Cocoyams in Africa plus an easy recipe

Cocoyams have a long history of cultivation in Africa, especially in West and Central Africa, where they are a staple food for many people. Cocoyams are rich in carbohydrates, fiber, vitamins and minerals and can be cooked in various ways. Cocoyams can also provide food security and income for small-scale farmers, especially women, who are the main producers of this crop.
 
Making a pounded cocoyam fufu recipe in Central Africa
Making a pounded cocoyam fufu recipe in
Central Africa

Where yam is King of crops, African cocoyams are often associated with peasant crops; cocoyam is considered a poor man’s crop or a woman’s crop.

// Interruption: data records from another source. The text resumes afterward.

DFT results

- amorphous Ta2O5 surface bearing 4.7 OH groups per nm², reaction C3H9OSi* + H* → C3H10OSi at a full inhibitor layer of (dimethylamino)trimethylsilane (bound by SiMe3(NMe2) + H* → SiC3H9* + C2H7N; 3.9 per nm²), 1.27 nm² cell: transition-state theory on optB88-vdW//r2SCAN+rVV10 (remark: r2SCAN+rVV10 missed its lab check on layers' densities and losses; one patch of a glass that a learned potential made; the slab has a lower form) kB T² d ln k_fwd/dT at 250 °C 1.03 eV, log10 of the forward reaction rate constant in s⁻¹, T = 250 °C 2.8, log10 of the back-reaction rate constant in s⁻¹ at 250 °C 7.3, EA (Arrhenius) for volatile product desorption at 250 °C 1.01 eV, log10 of the desorption rate constant of the gaseous product in s⁻¹ at 250 °C 9.7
compound & symmetry & theory & volume [Å³/atom] & experiment \\
\hline
FeSi-type RuSi & P213 & GGA-PBEsol & 12.9 & - \\
rhombohedral perovskite KNbO3 & - & GGA-PBEsol & 12.8 & KNbO3 (P4mm): volume = 12.98 Å³/atom (diffraction) \\
ordered Hf0.25Ti0.75O2 & I-42m & optB88-vdW & 10.4 & - \\
ordered Ba0.5Sr0.5HfO3 & Cmcm & r²SCAN & 14.0 & - \\
AuCuSn8 & C222 & GGA-PBE & 25.5 & - \\
PtFe & R-3m & MEAM (force field) & 13.5 & PtFe (P4/mmm): volume = 13.80 Å³/atom (diffraction) \\
Li2BaMgP2O8 & P-3 & GGA-PBEsol & 11.1 & - \\
ScSbSeTe2 & R3m & PBE+D3(BJ) & 27.7 & - \\
ordered CdSe0.5S0.5 & P-4m2 & PBE+D4 & 27.2 & - \\
Ta2Cr3NbC6 & Pmmm & GGA-PBEsol & 10.0 & - \\
ordered Sn0.25Si0.25Ge0.5 & R3m & GGA-PBEsol & 24.8 & - \\
Nb2Cd3Sb4 & P-43m & GGA-PBEsol & 28.2 & - \\
NiFe & Pmmn & PET-OMat-S (machine-learned potential) & 11.2 & NiFe (P4/mmm): volume = 11.49 Å³/atom (diffraction) \\
ScHf3 & P6_3/mmc & MACE-MPA-0 (machine-learned potential) & 22.5 & - \\
TiCoSi & P-62m & CHGNet 0.3.0 (machine-learned potential) & 13.1 & - \\
HfTiGe2 & Amm2 & GGA-PBEsol & 17.0 & - \\
ordered CrCl1.5Br1.5 & R3 & rev-vdW-DF2 & 24.1 & - \\
Ba3GeO5 & I4/mcm & GGA-PBE & 18.3 & - \\
Sc2InN3 & P-3m1 & r²SCAN & 11.8 & - \\
In2GaAs2Sb & Imm2 & PET-OMat-S+D3(BJ) (machine-learned potential) & 28.6 & - \\
ordered Hf0.5Ti0.5Ge0.5Si1.5 & C2 & GGA-PBEsol & 15.3 & - \\
wurtzite AlP & P6_3mc & GGA-PBEsol & 20.4 & - \\
CaBe2As2 & P-3m1 & r²SCAN & 17.7 & - \\
ordered Sc0.5Al0.5N & P4/mmm & GGA-PBE & 10.2 & - \\
Cd2SiO4 & Pbam & GGA-PBEsol & 10.8 & - \\
MgZn2S2Se & P3m1 & PET-OMAD-S+D3(BJ) (machine-learned potential) & 20.7 & - \\
TiO2 & Pnma & GGA-PBE & 17.1 & TiO2 (P42/mnm): volume = 10.38 Å³/atom (diffraction) \\
perovskite KNiF3 & Pm-3m & PET-OMat-S+D3(BJ) (machine-learned potential) & 13.2 & - \\
In5GaP3Sb3 & Pm & PET-MAD-S 1.6 (machine-learned potential) & 29.1 & - \\
Zn6P3BrCl2 & P31m & PET-OMat-S+D3(BJ) (machine-learned potential) & 22.6 & - \\
ScSbSe2Te & R3m & PBE+D3(BJ) & 26.2 & - \\
MgZn4O5 & I4/mmm & GGA-PBEsol & 9.6 & - \\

With PBEsol, we obtain for Zr2CAs (R3m) a phonon-limited resistivity at 300 K of 56.3 μΩ cm. With r2SCAN, we obtain for CaCuGeSi2 (I4mm) (on the lattice of CaPtGeSi2) a phonon-limited resistivity at 300 K of 25.0 μΩ cm.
DFT results

Q: What does LDA give for IO6PtRb [P312] (remark: doubtful: it includes the strain energy of another functional's geometry)?
A: The enthalpy of formation is -1.0 eV/atom.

PET-OMat-S (machine-learned potential) gives the (010) surface of TiWO5 [Cm] (3.8 Å film) a surface energy of 0.44 J/m2.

Women cocoyam farmers play an important role in farming for daily food and income for their families, especially in Nigeria which is one of the largest producers of cocoyam in the world contributing about 40 percent of total annual production.


Cocoyam have several plant varieties, some with edible tubers and others with edible stems. Cocoyam or Taro plants are a traditional woman's staple root crop in many African countries. All plant parts may cause stomach upset if eaten raw, and the sap may irritate skin.

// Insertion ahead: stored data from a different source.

When trigonal In1 N3 Y2 [P-3m1, No. 164] (at 10 GPa) is calculated with DFT (PBEsol), the C33 is 354.4 GPa and the C44 is 106.3 GPa.
When monoclinic S6 Sn1 Ta2 [C2/m, No. 12] is calculated with PET-OMAD-S (machine-learned potential) (remark: doubtful: it includes the strain energy of another functional's geometry), the formation energy per atom is -0.83 eV/atom.
When an atomically thin sheet of Mo1 Te4 W1 (-1% biaxial strain in its plane) is calculated with DFT (PBEsol), the average DOS within approximately ±0.2 eV of the Fermi level is 0.205 states/eV per atom, the strain energy per atom is 3.120 meV per atom and the mean normal membrane stress (tension positive) is -1.356 N/m.
When rhombohedral Ge1 Os4 Si3 [R3, No. 146] (+1.5% biaxial strain in the (11-20) plane) is calculated with DFT (PBEsol) (remark: doubtful), the mh* (harmonic average over directions) is 0.845 m_0.
We ran DFT (PBE) on tetragonal Cd2 Mg1 Te3 [I-4m2, No. 119] and found that its computed band gap Eg is 1.13 eV.
When hexagonal Hf1 N2 V1 [P-6m2, No. 187] (+2.4% biaxial strain in the (0001) plane) is calculated with DFT (PBEsol), the average DOS within approximately ±0.2 eV of the Fermi level is 0.572 states/eV per atom, the average electron speed at the Fermi level is 3.072 10⁵ m/s, the strain energy per atom is 20.29 meV per atom and the average in-plane stress (σxx + σyy)/2 (tensile > 0) is 13.18 GPa.
We ran vdW-DF-cx on monoclinic Bi1 Sb1 Te3 [Cm, No. 8] (at 1 GPa) (remark: doubtful) and found that its average DOS within approximately ±0.2 eV of the Fermi level is 0.070 states/eV per atom.
When hexagonal Mg1 Mn6 Sn6 [P6/mmm, No. 191] (spins alternating (10-11) planes) is calculated with DFT (r2SCAN), the net magnetic moment μ is 0.00 μ_B/atom.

DFT results

With a mean-field microkinetic model on r²SCAN+rVV10//rev-vdW-DF2 (worse than guessing on published processes), we obtain for thermal ALD of CoSi2 on Si-terminated CoSi2(111) from Co(EtCp)2, then SiCl4, then H2 (doses: 10 Pa for 2 s then 100 Pa for 10 s then 100 Pa for 10 s, with 5 s purges) (remark: this model missed its lab check; growth from the precursor alone may be false; the model has no sink for the precursor's carbon, so any that stays limits growth; no growth of CoSi2, with solid SiC favoured; that may be false, as this functional puts deposition too far uphill) a net Co growth per cycle (100 °C) of 0.00 atoms/nm², a net Si growth per cycle (100 °C) of 0.00 atoms/nm², a net Co growth per cycle (200 °C) of 0.00 atoms/nm² and a net Si growth per cycle (200 °C) of 0.00 atoms/nm².
Calculations on thermal ALD of CoSi on Co/Si-terminated CoSi(100) using Co(acac)3 followed by SiH3N(CH3)2 (doses: 10 Pa for 2 s then 100 Pa for 10 s, with 5 s purges, acac: acetylacetonate) with a mean-field microkinetic model on optB88-vdW//rev-vdW-DF2 (worse than guessing on published processes) (remark: this model missed its lab check; the model has no sink for the precursor's carbon, so any that stays limits growth; no growth of CoSi, with solid SiO2 favoured; that may be false, as this functional puts deposition too far uphill; not yet steady) yield a net Co growth per cycle (100 °C) of 0.00 atoms/nm² and a net Si growth per cycle (100 °C) of 0.00 atoms/nm².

Cocoyam, if eaten raw, the calcium oxalate crystals causes a stinging feeling to the mouth and throat; cocoyam must be cooked before being eaten. Foods also high in calcium oxalate crystals are spinach, beets, cocoa powder, almonds, strawberries and cranberries. Cocoyam is a generic term for the arrowleaf elephant ear varieties of the tropical starchy tuberous root crop.

Joseph Onyeka with at the National Root Crops Research Institute state's, Farmers depend on cocoyam as a major staple food during critical periods such as conflict, famine and natural disasters. The Consultative Group for International Agricultural Research (CGIAR) says “In West and Central Africa cocoyam is often associated with low income and socioeconomic status, and its production system is largely an informal activity.

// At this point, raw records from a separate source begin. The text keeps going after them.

## Ce2AmBi3 in P-3m1
r²SCAN+rVV10 results
wavelength of the reflectance dip: 460 nm
reflectivity at the bottom of the spectral dip: 35 %

## RhNb4Ta3 in No. 123
r2SCAN results
CIELAB lightness L*: 83
CIE a*: 0.00
CIE b*: 11
CIE 1976 a,b chroma: 11

## ZnHgBaF6 in No. 149
r2SCAN results
electron effective mass for density of states calculations: 0.70 m0
CB effective density of states at 300 K: 1.5e+19 cm^-3
energy separation to the next conduction band: 4.42 eV
effective mass of holes: 11 m0
valence-band density-of-states effective mass: 14 m0
hole effective density of states (Nv) at 300 K: 1.3e+21 cm^-3

## SrAg2CoF8 in P1
r²SCAN+U results
mean atomic volume: 13.7 A^3/atom

## K3GeF7 in No. 127
r2SCAN results
n(K 3p) per atom summed over filled states: 6.0
potassium 3p band centre (filled states only, valence band top at zero): -10.46 eV
n(Ge 4s) per atom summed over filled states: 0.5
germanium 4s band centre (filled states only, valence band top at zero): -7.78 eV
n(Ge 4p) per atom summed over filled states: 0.7
germanium 4p band centre (filled states only, valence band top at zero): -5.10 eV

## KSrYB2O6 in No. 11
r²SCAN shifted to the HSE06 gap results
E_onset (direct absorption, α = 1/μm): 6.96 eV
calculated absorption onset relative to the band gap: 1.27 eV
E_onset (direct absorption, α = 10/μm): 7.44 eV
direct absorption coefficient at 589 nm: 0.00 per μm
ideal solar cell efficiency η (thickness L = 0.5 μm, direct absorption): 0.0 %

## NpPtBa2O6 in No. 12
r2SCAN results
calculated bandgap: 0.92 eV

## Ag2NO3Cl in No. 62
HSE06 results
calculated bandgap: 3.25 eV

## MgCs2HF3 in No. 71
r²SCAN with spin–orbit coupling results
spin splitting ΔEVB: 0.00 meV
spin-splitting coefficient αVB: 0.00 eV Å
conduction-band spin splitting: 0.00 meV
CB spin-splitting coefficient α: 0.00 eV Å

## NbMoRhPt in Pmmm
r2SCAN results
wavelength of the reflectance dip: 690 nm
reflectivity at the bottom of the spectral dip: 60 %

## UZr4N5 in I4/m
r2SCAN results
total magnetic moment per atom: 0.00 μ_B/atom

## VFe4Pt5 in P4/mmm
r2SCAN results
shear modulus μ: 100 GPa
E: 262 GPa
negative ratio of transverse to axial strain: 0.31
mass density: 14.9 g/cm^3
K: 225 GPa
universal anisotropy factor AU: 0.77

## BaCoFeCmO6 in Cm
r²SCAN+U results
mean atomic volume: 11.7 A^3/atom

## BaAu2Zn3 in C2/m
r2SCAN results
N(EF): 0.33 per eV per atom

## C6H6N2O in No. 14
r²SCAN+rVV10 results
H–N nearest-neighbor distance: 1.02 Å
C–H nearest-neighbor distance: 1.08 Å
C–O nearest-neighbor distance: 1.25 Å
C–N nearest-neighbor distance: 1.33 Å
NN C–C separation: 1.39 Å

## Zn3Ti3N in No. 227
r2SCAN results
bulk modulus B0: 151 GPa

As a result, cocoyam is usually considered a poor man’s or woman’s crop, as most producers are female. In Ghana, a woman who does not have a cocoyam farm might as well be a non-farmer, Onyeka stated. Following an old eastern Nigerian tradition, female farmers normally have cocoyam farms that their sons-in-law are expected to help with cultivating.

Women are the cultivators of cocoyam farming in most African countries, thus improving cocoyam production should have a direct impact on the most economically vulnerable groups. Women cocoyam farmers play an important role in farming for daily food and income for their families, especially in Nigeria which is one of the largest producers of cocoyam in the world contributing about 40% of total annual production.

African cocoyam vegetable soup
African cocoyam vegetable soup

Ofe Onugbu Cocoyam Vegetable Soup Recipe

Ingredients
1 large cocoyam root peeled and diced
3 large tomatoes, diced
2 handfuls bitter leaf or kale
2 medium chopped onions
1 medium chopped red bell pepper
1 medium chopped green bell pepper
1 teaspoon ground allspice
½ teaspoon ground ginger
1 teaspoon tamarind paste
2 teaspoons red pepper flakes
1 teaspoon minced garlic
2 cups vegetable stock


Directions
Add all ingredients to a large pot, simmer until thick 25 minutes. Serve warm with rice.